This question showed up in an exam for 11-year olds:
Alice bought some chocolate and vanilla muffins. $\frac{3}{4}$ of her muffins are chocolate and the rest are vanilla. She then bought another 60 vanilla muffins. In the end, $\frac{1}{3}$ of her muffins are chocolate. How many muffins did Alice have at first?
I'm sure everyone attacks this problem with algebra, but the exam is aimed at 11 years old, and my understanding is at that age, students use more elementary methods involving drawing figures. However, one student came up with the following method that nonetheless gives the correct answer:
- Originally $\frac{1}{4}$ of Alice's muffins are vanilla. Finally $\frac{2}{3}$ of her muffins are vanilla.

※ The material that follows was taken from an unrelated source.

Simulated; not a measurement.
{"series": "Rh(acac)(CO)2* + O* → Rh(CH3C(O)CHC(CH2)O)(CO)2* + OH* (acac is acetylacetonate, C5H7O2), on the clean faces of conductors", "what_changes": "the face", "about": "These values are gathered from the members' own records, and the series may have further members that aren't given here. A pair of members is compared in the methods that have both. The methods disagree on it if two put it in opposite orders, each by more than any stated margin, and it's otherwise too close to tell if one is within that margin. Signs are counted likewise. A percentage is null where the mean size is within the margin. Agreement between methods doesn't show that they're right.", "quantities": [{"quantity": "the reaction's energy, in eV", "methods_and_checks": ["Plane-wave PAW DFT. rev-vdW-DF2 made the structures and vibrations, from starts that learned potentials proposed, and r²SCAN+rVV10, optB88-vdW and RPBE are single points on those structures. optB88-vdW is close kin to rev-vdW-DF2, so their agreement shows little, and RPBE has no dispersion, so it binds large fragments too weakly. A star marks what is adsorbed. Each fragment is alone in its cell on a clean face, where a film that grows is crowded and rough. Energies are electronic, with no zero-point energy unless they say so. Against 9 binding energies of H, O and small molecules on Ru, Rh and Ir, derived from measurements, the mean absolute error was 0.33 eV (29% of the mean size) in rev-vdW-DF2, 0.49 (43%) in r²SCAN+rVV10, 0.33 (29%) in optB88-vdW and 0.29 (25%) in RPBE. In rev-vdW-DF2, all of them were too strong. RPBE's error is mostly that of NH₃ and two alkanes, which it binds too weakly or not at all. In rev-vdW-DF2, 7 differences between them of over 0.2 eV (0.61 on average) were 25% off, and 100% had the right sign. So rev-vdW-DF2 missed our pass mark (0.2 eV and 25%, with differences under 50% off and 85% right in sign). Trends between faces are barely tested. No measured case had a halogen, a precursor or a large ligand, or was on Mo or a compound. In all 26 whole reactions that were checked against tabulated enthalpies (of metal halides, carbonyls and RuO₄), all four methods put the way from the gaseous precursor to the film too far uphill, by a mean 1.6 to 1.9 eV a molecule (47% to 57% of the mean size). Their spread doesn't show this error, and how it's shared among the steps is unknown."], "members": [{"member": "Rh(111)", "rev-vdW-DF2": -0.15, "r²SCAN+rVV10": -0.26, "optB88-vdW": -0.11, "RPBE": -0.01}, {"member": "Rh(211)", "rev-vdW-DF2": -0.39, "r²SCAN+rVV10": -0.54, "optB88-vdW": -0.31, "RPBE": -0.11}], "agreement": {"margin": 0.05, "all methods but RPBE": {"on_each_member's_sign": {"agree": 2, "disagree": 0}, "on_each_pair's_order": {"agree": 1, "disagree": 0}}, "all methods": {"on_each_member's_sign": {"agree": 1, "disagree": 0, "too_close_to_tell": 1}, "on_each_pair's_order": {"agree": 1, "disagree": 0}}, "r²SCAN+rVV10 against rev-vdW-DF2": {"on_each_member's_sign": {"agree": 2, "disagree": 0}, "on_each_pair's_order": {"agree": 1, "disagree": 0}, "mean_difference": -0.13, "mean_absolute_difference_as_percent_of_the_mean_size": 48.1, "mean_absolute_difference_in_changes_between_members_as_percent_of_their_mean_size": 16.7}, "optB88-vdW against rev-vdW-DF2": {"on_each_member's_sign": {"agree": 2, "disagree": 0}, "on_each_pair's_order": {"agree": 1, "disagree": 0}, "mean_difference": 0.06, "mean_absolute_difference_as_percent_of_the_mean_size": 22.2, "mean_absolute_difference_in_changes_between_members_as_percent_of_their_mean_size": 16.7}, "RPBE against rev-vdW-DF2": {"on_each_member's_sign": {"agree": 1, "disagree": 0, "too_close_to_tell": 1}, "on_each_pair's_order": {"agree": 1, "disagree": 0}, "mean_difference": 0.21, "mean_absolute_difference_as_percent_of_the_mean_size": 77.8, "mean_absolute_difference_in_changes_between_members_as_percent_of_their_mean_size": 58.3}}}, {"quantity": "the barrier, as the rise from the reactants to the highest of them, the top and the products, in eV", "methods_and_checks": ["Plane-wave PAW DFT. rev-vdW-DF2 made the structures and vibrations, from starts that learned potentials proposed, and r²SCAN+rVV10, optB88-vdW and RPBE are single points on those structures. optB88-vdW is close kin to rev-vdW-DF2, so their agreement shows little, and RPBE has no dispersion, so it binds large fragments too weakly. A star marks what is adsorbed. Each fragment is alone in its cell on a clean face, where a film that grows is crowded and rough. Energies are electronic, with no zero-point energy unless they say so. Against 15 barriers of small molecules on Ru, Rh, Ir and NiAl, derived from measurements (three are those of functionals that match molecular beams, one of them RPBE), the mean absolute error was 0.41 eV (46% of the mean size) in rev-vdW-DF2, 0.50 (55%) in r²SCAN+rVV10, 0.35 (39%) in optB88-vdW and 0.16 (18%) in RPBE. On average rev-vdW-DF2 put the 7 from the gas 0.56 eV (77%) too low, the 5 splittings on the surface 0.29 eV (31%) too low and the 3 recombinations 0.28 eV (22%) too high. In rev-vdW-DF2, 29 differences between them of over 0.2 eV (0.87 on average) were 58% off, and 86% had the right sign. So rev-vdW-DF2 missed our pass mark (0.2 eV and 25%, with differences under 50% off and 85% right in sign). RPBE met it. Trends between faces are barely tested. No measured case had a halogen, a precursor or a large ligand, or was on Mo or a silicide. In all 26 whole reactions that were checked against tabulated enthalpies (of metal halides, carbonyls and RuO₄), all four methods put the way from the gaseous precursor to the film too far uphill, by a mean 1.6 to 1.9 eV a molecule (47% to 57% of the mean size). Their spread doesn't show this error, and how it's shared among the steps is unknown."], "members": [{"member": "Rh(111)", "note": "The minimum just after the top is shallow, and lies 1.01 eV above the products apart. The way on from there wasn't followed, so the barrier may be too low.", "rev-vdW-DF2": 0.93, "r²SCAN+rVV10": 0.97, "optB88-vdW": 0.93, "RPBE": 0.96}, {"member": "Rh(211)", "rev-vdW-DF2": 1.36, "r²SCAN+rVV10": 1.34, "optB88-vdW": 1.42, "RPBE": 1.6}], "agreement": {"margin": 0.05, "all methods but RPBE": {"on_each_member's_sign": {"agree": 2, "disagree": 0}, "on_each_pair's_order": {"agree": 1, "disagree": 0}}, "all methods": {"on_each_member's_sign": {"agree": 2, "disagree": 0}, "on_each_pair's_order": {"agree": 1, "disagree": 0}}, "r²SCAN+rVV10 against rev-vdW-DF2": {"on_each_member's_sign": {"agree": 2, "disagree": 0}, "on_each_pair's_order": {"agree": 1, "disagree": 0}, "mean_difference": 0.01, "mean_absolute_difference_as_percent_of_the_mean_size": 2.6, "mean_absolute_difference_in_changes_between_members_as_percent_of_their_mean_size": 14.0}, "optB88-vdW against rev-vdW-DF2": {"on_each_member's_sign": {"agree": 2, "disagree": 0}, "on_each_pair's_order": {"agree": 1, "disagree": 0}, "mean_difference": 0.03, "mean_absolute_difference_as_percent_of_the_mean_size": 2.6, "mean_absolute_difference_in_changes_between_members_as_percent_of_their_mean_size": 14.0}, "RPBE against rev-vdW-DF2": {"on_each_member's_sign": {"agree": 2, "disagree": 0}, "on_each_pair's_order": {"agree": 1, "disagree": 0}, "mean_difference": 0.135, "mean_absolute_difference_as_percent_of_the_mean_size": 11.8, "mean_absolute_difference_in_changes_between_members_as_percent_of_their_mean_size": 48.8}}}]}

- The difference is $\frac{2}{3} - \frac{1}{4} = \frac{5}{12}$
- 60 muffins were added, so we divide 60 by 5 (the numerator above) and multiply by 4 (the denominator in Alice's original muffins) = 48
The reasoning looks clearly bogus to me, but the answer is correct. I'm trying to figure out why it is correct, and possibly its domain of validity. What I've figured out so far:
- The method appears to be robust to changing $\frac{3}{4} \rightarrow \frac{3}{5}$.
- It appears to be robust to changing $\frac{3}{4} \rightarrow \frac{3}{7}$.
- It appears to not be robust to changing $\frac{1}{3} \rightarrow \frac{2}{3}$
- It also appears to not be robust to simultaneously changing $\frac{1}{3} \rightarrow \frac{3}{5}$ and $\frac{3}{4} \rightarrow \frac{7}{10}$.
It seems like changing the second number breaks the method, but not the first number, which makes it seem like the method has partial validity. That's a surprise, since bogus methods ought to fail almost all the time. Why?